During a press briefing in Ottawa following her meeting with Prime Minister Mark Carney, Smith highlighted that Alberta believes its carbon price strikes a balance between industry viability and promoting investments in green technology. She indicated that the current $95 per tonne carbon price is subject to discussion as part of ongoing program adjustments.

Federal officials have been evasive regarding the possibility of imposing the federal backstop on Alberta if its industrial carbon pricing program fails to align with federal regulations. The federal backstop rate is designed to be enforced in case of provincial non-compliance, although it remains uncertain whether Carney intends to implement the higher price, particularly given the lack of action against Saskatchewan, which eliminated its industrial carbon price earlier this year.
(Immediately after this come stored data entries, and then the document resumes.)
First-principles data

(100) In3PAs2 surface (space group Imm2, no. 44), 6.4 Å thick; r2SCAN meta-GGA; average nearest-neighbor distance: 2.576 Å; slab thickness between the outermost nuclei: 4.809 Å; minimum nearest-neighbour distance: 2.519 Å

Compound & Symmetry & Case & Functional & Remark & Result \\
\hline
BiGaO$_3$ & Pmc2$_1$ & calculated at 300 K & r2SCAN & - & lattice contribution to the thermal conductivity parallel to a 4.9 W/(m K); b-axis lattice thermal conductivity 2.2 W/(m K); κ$_L$ along c 1.7 W/(m K) \\
YRu$_2$P$_2$ & I4/mmm & - & r2SCAN & - & resistivity temperature coefficient α at 300 K 0.39 % per K; specific electrical resistance at 77 K 2.6 uOhm cm; resistivity of a 8 nm nanowire along the most favorable of the three axes at 300 K 23 uOhm cm; current-weighted electron mean free path at 300 K 8.7 nm; transport relaxation time τ$_{tr}$ (Drude model, 300 K) 12 fs; κ$_e$ (Wiedemann–Franz, 300 K) 35 W/(m K) \\
lanthanum tantalate & Pbca & holes & r²SCAN + SOC & - & absolute Seebeck coefficient S(T = 300 K) at doping level N = 1e+18 cm⁻³ 657 uV/K; absolute Seebeck coefficient S(T = 300 K) at doping level N = 1e+19 cm⁻³ 460 uV/K; absolute Seebeck coefficient S(T = 300 K) at doping level N = 1e+20 cm⁻³ 273 uV/K; absolute Seebeck coefficient S(T = 300 K) at doping level N = 1e+21 cm⁻³ 111 uV/K \\
CuTaS$_3$ & Pnma & - & r2SCAN & - & Cu–S nearest-neighbor distance 2.27 Å; Ta–S nearest-neighbor distance 2.28 Å \\
ZnInON & Pmc21 & at 600 K & r2SCAN & - & percentage ratio of third-order to harmonic forces under classical thermal sampling 28; four-phonon share of heat-carrying phonon scattering in per cent 15; tunnelling contribution as a percentage of thermal conductivity 2 \\
defect chalcopyrite zinc aluminum selenide & - & negative charge carriers (e⁻) & r²SCAN + SOC & - & maximum power factor per unit relaxation time (PF/τ) for Seebeck magnitudes ≥ 100 μV/K at 300 K 1.9 ×10¹⁰ W/(m K² s); maximum power factor per unit relaxation time (PF/τ) for Seebeck magnitudes ≥ 100 μV/K at 600 K 5.9 ×10¹⁰ W/(m K² s) \\
CeAs & Fm-3m & - & r²SCAN+rVV10 & - & total magnetic moment per atom 0.5 μB/atom \\
Mg2SnSiP4 & I-4 & - & r2SCAN & - & root-mean-square displacement of Mg along one axis at 298 K 0.108 Å; root-mean-square displacement of Sn along one axis at 298 K 0.090 Å; root-mean-square displacement of Si along one axis at 298 K 0.086 Å; root-mean-square displacement of P along one axis at 298 K 0.093 Å \\
Ba$_3$Gd$_2$O$_7$ & I4/mmm & - & r2SCAN & has imaginary modes; may be too low, without LO-TO splitting & highest lattice vibrational frequency 619 1/cm \\
TlLuTe2 & R-3m & electrons & r²SCAN + SOC & The undoped crystal's own electrons and holes change the coefficient by 10 μV/K or more up to 10¹⁸ per cm³ at 600 K and up to 10¹⁹ at 900 K, and the second set's often at heavier doping and lower temperature too. Those values hang on the gap, and on giving electrons and holes the same relaxation time. r2SCAN usually makes a gap too narrow. HSE06 gives these bands a gap of 0.79 eV & absolute Seebeck coefficient S(T = 300 K) at doping level N = 1e+18 cm⁻³ -600 uV/K; absolute Seebeck coefficient S(T = 300 K) at doping level N = 1e+19 cm⁻³ -402 uV/K; absolute Seebeck coefficient S(T = 300 K) at doping level N = 1e+20 cm⁻³ -211 uV/K; absolute Seebeck coefficient S(T = 300 K) at doping level N = 1e+21 cm⁻³ -53 uV/K \\
Y$_3$BiO$_7$ & Cmcm & calculated at 300 K & r2SCAN & - & lattice thermal conductivity 2.7 W/(m K); κ$_{lat}$ without phonon-isotope scattering 2.7 W/(m K); lattice thermal conductivity including grain-boundary scattering (100 nm grains) 2.0 W/(m K); lattice thermal diffusivity α$_L$ 1.1 mm²/s; C$_V$ 2.41 MJ/(m³ K); anharmonic phonon line width in % of frequency (heat-capacity-weighted average) 6.3 \\
layered perovskite NaYTiO$_4$ & Pbcm & - & HSE06 & - & electronic contribution to the dielectric constant 3.77; index of refraction (n) 1.94; n$_{max}$ − n$_{min}$ 0.082; sub-gap reflectivity R 0.102; electronic polarizability volume 9.98 Å³ per formula unit \\
Mg2Rh4AlGe & P4/mmm & - & r2SCAN & - & a-axis resistivity at 300 K 3.6 uOhm cm; ρ$_c$(300 K) 4.0 uOhm cm \\
Sr$_3$Ga$_3$N$_5$ & P$\bar{1}$ & - & r2SCAN & without LO-TO splitting & highest optical phonon frequency at Γ 715 1/cm \\
GaAlAsP & R3m & holes & r²SCAN + SOC & - & absolute Seebeck coefficient S(T = 600 K) at doping level N = 1e+18 cm⁻³ 604 uV/K; absolute Seebeck coefficient S(T = 600 K) at doping level N = 1e+19 cm⁻³ 408 uV/K; absolute Seebeck coefficient S(T = 600 K) at doping level N = 1e+20 cm⁻³ 228 uV/K; absolute Seebeck coefficient S(T = 600 K) at doping level N = 1e+21 cm⁻³ 93 uV/K \\
CdGa$_4$As$_4$S & R3m & negative charge carriers (e⁻) & HSE06 + SOC & - & maximum power factor per unit relaxation time (PF/τ) for Seebeck magnitudes ≥ 100 μV/K at 300 K 1.1 ×10¹⁰ W/(m K² s); maximum power factor per unit relaxation time (PF/τ) for Seebeck magnitudes ≥ 100 μV/K at 600 K 2.9 ×10¹⁰ W/(m K² s) \\
BST50 & I4mm & negative charge carriers (e⁻) & HSE06 + SOC & - & absolute Seebeck coefficient S(T = 300 K) at doping level N = 1e+18 cm⁻³ -509 uV/K; absolute Seebeck coefficient S(T = 300 K) at doping level N = 1e+19 cm⁻³ -314 uV/K; absolute Seebeck coefficient S(T = 300 K) at doping level N = 1e+20 cm⁻³ -140 uV/K; absolute Seebeck coefficient S(T = 300 K) at doping level N = 1e+21 cm⁻³ -35 uV/K \\
MgZnF$_4$ & Pnc2 & calculated at 600 K & r2SCAN & - & lattice thermal conductivity 3.3 W/(m K); κ$_{lat}$ without phonon-isotope scattering 3.3 W/(m K); lattice thermal conductivity including grain-boundary scattering (100 nm grains) 2.9 W/(m K); lattice thermal diffusivity α$_L$ 0.93 mm²/s; C$_V$ 3.58 MJ/(m³ K); anharmonic phonon line width in % of frequency (heat-capacity-weighted average) 5.0 \\
SrGe$_4$O$_9$ & P321 & - & r2SCAN & - & average linear thermal expansion coefficient at 100 K 3.3 ×10⁻⁶ K⁻¹; average linear thermal expansion coefficient at 200 K 4.9 ×10⁻⁶ K⁻¹; average linear thermal expansion coefficient at 300 K 6.1 ×10⁻⁶ K⁻¹; average linear thermal expansion coefficient at 400 K 6.8 ×10⁻⁶ K⁻¹; average linear thermal expansion coefficient at 500 K 7.2 ×10⁻⁶ K⁻¹; average linear thermal expansion coefficient at 700 K 7.6 ×10⁻⁶ K⁻¹ \\
Cd$_3$ZnO$_4$ & Cmmm & - & r²SCAN + SOC & The undoped crystal's own electrons and holes change the coefficient by 10 μV/K or more up to 10¹⁹ per cm³ at 300 K, up to 10²⁰ at 600 K and up to 10²⁰ at 900 K, and the second set's often at heavier doping and lower temperature too. Those values, of which some even have their sign reversed, hang on the gap, and on giving electrons and holes the same relaxation time. r2SCAN usually makes a gap too narrow. HSE06 gives these bands a gap of 0.92 eV & intrinsic σ/τ along c at 300 K 0.25 ×10¹⁸ per Ω m s; intrinsic σ/τ along c at 600 K 1.8 ×10¹⁸ per Ω m s; intrinsic σ/τ along c at 900 K 4.5 ×10¹⁸ per Ω m s \\
GdCuO3 & Pnma & at 300 K & r2SCAN & - & intragrain lattice thermal conductivity along a for a grain size of 100 nm 3.7 W/(m K); b-axis lattice thermal conductivity of a single 100 nm grain 8.9 W/(m K); phonon thermal conductivity in the c direction inside one 100 nm grain 4.9 W/(m K) \\
chalcopyrite silver gallium sulfide & I$\bar{4}$2d & negative charge carriers (e⁻) & HSE06 + SOC & - & absolute Seebeck coefficient S(T = 600 K) at doping level N = 1e+18 cm⁻³ -375 uV/K; absolute Seebeck coefficient S(T = 600 K) at doping level N = 1e+19 cm⁻³ -188 uV/K; absolute Seebeck coefficient S(T = 600 K) at doping level N = 1e+20 cm⁻³ -60 uV/K \\
beta-calcium tetraborate & - & - & r2SCAN & - & c$_V$(298 K) 0.769 J/g·K \\
MnSe$_2$O$_5$ & Pbcn & calculated at 300 K & r²SCAN+U & - & 50% quantile of the κ$_L$-weighted phonon frequency distribution for a 100 nm grain size 51 1/cm; 90% quantile of the κ$_L$-weighted phonon frequency distribution for a 100 nm grain size 183 1/cm \\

Carney had campaigned on bolstering industrial carbon pricing as a replacement for the consumer carbon price, which he repealed on his first day in office. A study by the Canadian Climate Institute indicated that the industrial price, targeting major emitters, could lead to more significant reductions in greenhouse gas emissions compared to the consumer levy.

Alberta recently proposed modifications to its industrial carbon pricing program, allowing companies to invest in emissions reduction projects to avoid provincial fees for emissions. Additionally, smaller companies falling below the program’s minimum emissions threshold may opt out of the carbon pricing system for 2025. These adjustments are slated to take effect this autumn.

While these changes were welcomed by industry stakeholders, concerns have been raised that they might discourage investments in clean growth. Speaking at the House of Commons environment committee, a principal economist at the Canadian Climate Institute warned that the proposed changes have created substantial uncertainty in Alberta’s cap-and-trade system, potentially leading to lower future prices and hindering significant investments in decarbonization.

Carbon pricing systems like Canada’s industrial version establish maximum allowable emissions, with companies generating credits for staying under the cap, which they can sell to those exceeding it. The effectiveness of these credits in incentivizing emissions reduction hinges on their market value. Insufficient pricing may diminish the incentive for companies to invest in emission reduction measures.

Smith is in negotiations with Carney to facilitate the construction of a new pipeline from Alberta to the British Columbia coast. She has urged the federal government to lift the tanker ban off the B.C. coast, eliminate the electric vehicle sales mandate, remove the oil and gas emissions cap, and abolish the federal industrial carbon price to grant provinces more regulatory autonomy.

Smith and Carney briefly interacted before their meeting, but specific details of their discussion were not disclosed. Smith emphasized the importance of revising federal environmental policies that are deemed ineffective, citing Carney’s previous actions such as repealing the retail carbon tax and delaying the electric vehicle mandate implementation.

Furthermore, Smith proposed a “grand bargain” involving advancing the Pathways Alliance carbon-capture project alongside an oil pipeline to Canada’s West Coast. She aims to submit the pipeline project for consideration by Ottawa’s new Major Projects Office by next spring, with hopes of finalizing a deal by the Grey Cup in mid-November.